Stalking The Ghost, UT’s sixth full-length, feels like a natural progression from where they left off, combining the core elements of what fans loved with a mature songwriting sensibility that sees power and intensity caught in a tug of war with a melodically induced atmosphere of blasphemous reverence. Dream State Arsenal is aptly named, a swirling aether of vague build-up followed by six minutes of sonorous pounding, guitarist/vocalist Ryan Lipynsky at the end of his tortured vocal spectrum as he ranges from gravel-throated to unintelligibly inhumane.
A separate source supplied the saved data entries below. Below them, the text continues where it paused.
Properties predicted by machine learning for possibly hypothetical materials (not first-principles results).

We ran ML-r²SCAN+rVV10 with HSE06 band edges on F-43m GaP(110) on Pnma WO3(100) and found that its valence band offset (GaP relative to WO3) is 2.58 eV.
When Re on top of N-terminated diamond(111) is calculated with ML-r2SCAN, the γ_int is 4.74 J m⁻².
We ran ML-r²SCAN+U on Rb4Sr2MgMnF12 (space group No. 225) and found that its hole effective mass is 15.9 m0.
We ran ML-r²SCAN+rVV10 on amorphous Ge21In7Se40Te32 (remark: a learned potential made the glass) and found that its formation energy is -0.14 eV per atom.
We ran ML-HSE06 on Bi2CoFeO6 (space group No. 157) and found that its electronic dielectric constant is 6.21.
We ran an ML model of the study of a defect (r²SCAN, against HSE06's band edges, with one trapped carrier's self-interaction removed) on interstitial Mg in Zn2TiO4 (space group Imma) (remark: further charges may be stable) and found that its defect formation energy E_f (E_F at midgap, most favorable chemical potentials) is 0.25 eV.
When the YPr2(105) surface (space group No. 139) is calculated with ML-r2SCAN, the specific surface energy is 0.89 J m⁻².
We ran ML-r²SCAN with HSE06 band edges on Sb replacing Nb (Sb_{Nb}) in Ba2Nb2O7 (space group No. 36) (at the chemical potential limit most favorable to the defect) (remark: further charges may be stable) and found that its defect formation energy at mid-gap is -0.13 eV.
When the SrPdSb(10-12) surface (space group No. 187) is calculated with ML-r2SCAN, the specific surface energy is 0.77 J m⁻².
We ran ML-r²SCAN with HSE06's shift on Ag–Ge–Se–S glass (9 at.% Ag, 31 at.% Ge, 48 at.% Se and 12 at.% S) (remark: a learned potential made the glass; this method failed a lab check) and found that its predicted E_g (Tauc) is 1.23 eV.
When the orthorhombic Cu2SnTe3(010)/monoclinic As2S3(010) interface is calculated with ML-r²SCAN+rVV10 with HSE06 band edges (remark: this method failed a lab check), the n-type barrier height is 1.01 eV.
We ran ML-r²SCAN+rVV10 with HSE06 band edges on O replacing Se (O_{Se}) in BaSe3 (space group No. 113) (remark: further charges may be stable) and found that its (0/-) level relative to the valence band maximum is 1.48 eV.
We ran ML-HSE06 on the BiB2O4F(11-28) surface (space group No. 145) (from the bulk band edges) and found that its ionization potential (IP) is 8.07 eV.
When LaLuMgIr (space group No. 216) is calculated with ML-r2SCAN, the modulus of elasticity in shear is 24.7 GPa.
When ZnCo18AgGe4 (space group No. 82) is calculated with ML-r2SCAN, the modulus of elasticity in shear is 58 GPa.
When ZrC (space group No. 225) is calculated with ML-r2SCAN, the bulk modulus K is 232 GPa.
When K2Rb2Ce2Cd3Te8 (space group No. 36) (temperature: 300) is calculated with ML-r²SCAN+rVV10, the average lattice thermal conductivity κ_L at 300 K without isotope scattering (Boltzmann transport equation, r2SCAN) is 0.63 W m⁻¹ K⁻¹.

As the band have aged their early brashness has transmuted into an angered solemnity that does nothing to diminish the live potential of stormers like Famine, sporting a tri-tone that resonates trans-dimensionally and a chorus that only further ups the ante. It’s the first of a one-two punch that’s quickly followed up by Lion Strength, a stormy sea of subdued strumming and seismic shudders to make your head wobble. Such outright bombast is tempered by atmospheric mood-setters like instrumental closer In The Forest’s Keep – and it proves the difference between this and their ‘other’ band – a cinematic sense of melodrama that prevents the slog through their ponderous riff chasm from ever becoming a chore. A forthcoming appearance at Roadburn is surely not to be missed when the band sounds so revitalised and like they’re having fun – well, as much as you can while making such a dismally acerbic racket. It’s good to have them back.